Cluster Restart After Disaster

Hi,

I have deployed CockroachDB by using Kuberenetes Operator method. Suddenly, have hardware problem which make all CockroachDB pod terminating and lost, except one pod. This one pod (cockroachdb-0) is running but not serving since it is the only one. The PVCs are still bound even cockroachdb-1 and cockroachdb-2 are lost. How to restart the cluster for making these lost pods running again? I have tried to do rolling restart of Statefulset, but both pods are not coming.

Best regards.

Hi Lazuardi, have you had any success reconnecting to the lost pods?

Hi Lauren,

I have no success on that. Fortunately, the full backup schedule has been finished few hours before the disaster, so I did full restore from that.
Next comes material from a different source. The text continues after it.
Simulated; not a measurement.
{"formula": "Y2Pd9Ag", "space_group": "P4/mmm", "property": "electric field gradients and quadrupole couplings", "method": {"name": "r²SCAN", "program": "dft", "known_error": "In our tests on 74 crystals, 83 quadrupole couplings of various elements lay typically 10% from the measured ones, and within 25% four times in five, though small ones can be far off."}, "caution": "Some of these results are doubtful; see the notes after them.", "structure": {"cell": {"a": 4.059, "c": 12.118}, "sites": [["Y", "2g", 0, 0, 0.3281], ["Pd", "1c", 0.5, 0.5, 0], ["Pd", "2e", 0, 0.5, 0.5], ["Pd", "2h", 0.5, 0.5, 0.331], ["Pd", "4i", 0, 0.5, 0.1604], ["Ag", "1a", 0, 0, 0]], "relaxed_in": "r²SCAN", "starting_structure": "a calculated one from the Alexandria database"}, "values": {"sites": null}, "ground_state": {"method": "r²SCAN", "program": "dft", "energy_above_hull_meV_per_atom": 20, "magnetic_order": "none"}, "notes_on_the_results": {"notes": ["The gradients are for atoms at rest. Vzz is the tensor's principal value of largest size, in 10²¹ V/m², and η its asymmetry. C_Q is the size of eQVzz/h, for ¹⁰⁵Pd, which has spin 5/2 and Q = +660 mb (Stone, IAEA, INDC(NDS)-0833, 2021). A site's number counts its element's sites in the structure's order. None is given as a value, since a gradient at Pd didn't settle.", "The gradient at Pd1 didn't settle, since its Vzz of about −0.05 changes by 0.05 on a coarser mesh of k-points.", "At Pd2, Vzz = −10.3 at right angles to c and η = 0.22, so ¹⁰⁵Pd has C_Q = 164 MHz and its highest NQR line at 48.9 MHz.", "At Pd3, Vzz = −11.1 along c and η = 0, so ¹⁰⁵Pd has C_Q = 178 MHz and its highest NQR line at 53.3 MHz.", "At Pd4, Vzz = −5.27 at right angles to c and η = 0.19, so ¹⁰⁵Pd has C_Q = 84.1 MHz and its highest NQR line at 25.1 MHz.", "By Löwdin's projections, Pd2's d orbitals hold 9.39 electrons, and dxy + dx²−y² − (dxz + dyz)/2 − dz² is 0.00, with z along the axis of Vzz; Pd3's d orbitals hold 9.37 electrons, and dxy + dx²−y² − (dxz + dyz)/2 − dz² is −0.01, with z along the axis of Vzz; Pd4's d orbitals hold 9.39 electrons, and dxy + dx²−y² − (dxz + dyz)/2 − dz² is 0.00, with z along the axis of Vzz. These counts move charge from anions to cations, so they compare only between sites with like neighbours, and to about 0.03 electron. A positive imbalance makes Vzz more positive, but uneven p orbitals, which aren't counted, often outweigh it.", "Vzz at other sites: Y −0.32, Ag −0.65.", "At another element's site that isn't called unsure, a coarser mesh of k-points may change the gradient by up to a quarter, or by 0.04 × 10²¹ V/m² where it is small."]}, "run_times": {"this_property": ["r²SCAN single point with electric field gradients (12 atoms, 968 k-points): 11 s on 16 vCPUs (AMD EPYC).", "r²SCAN single point with electric field gradients (12 atoms, 432 k-points): 44 s on 4 vCPUs (Intel Xeon).", "r²SCAN single point (12 atoms, 432 k-points): 61 s on 4 vCPUs (Intel Xeon).", "Together these used 9.9 vCPU-minutes."]}}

Anyone has success on reappearing the missing pods?

Best regards.

Hi Lazuardi,

I got some information from team, and unfortunately there isn’t a way to get the lost pods running again.

If quorum is lost and the drives are lost, a restore from backup is needed. If you lose 2/3rds of a CockroachDB cluster however you install it, it’s unrecoverable.

It sounds like you did successfully restore from a backup to a new cluster?

Hi Lauren,

Yes, I can restore the last backup. But it takes time and I think it is better if we can do bootstraping like MySQL Galera.

Best regards.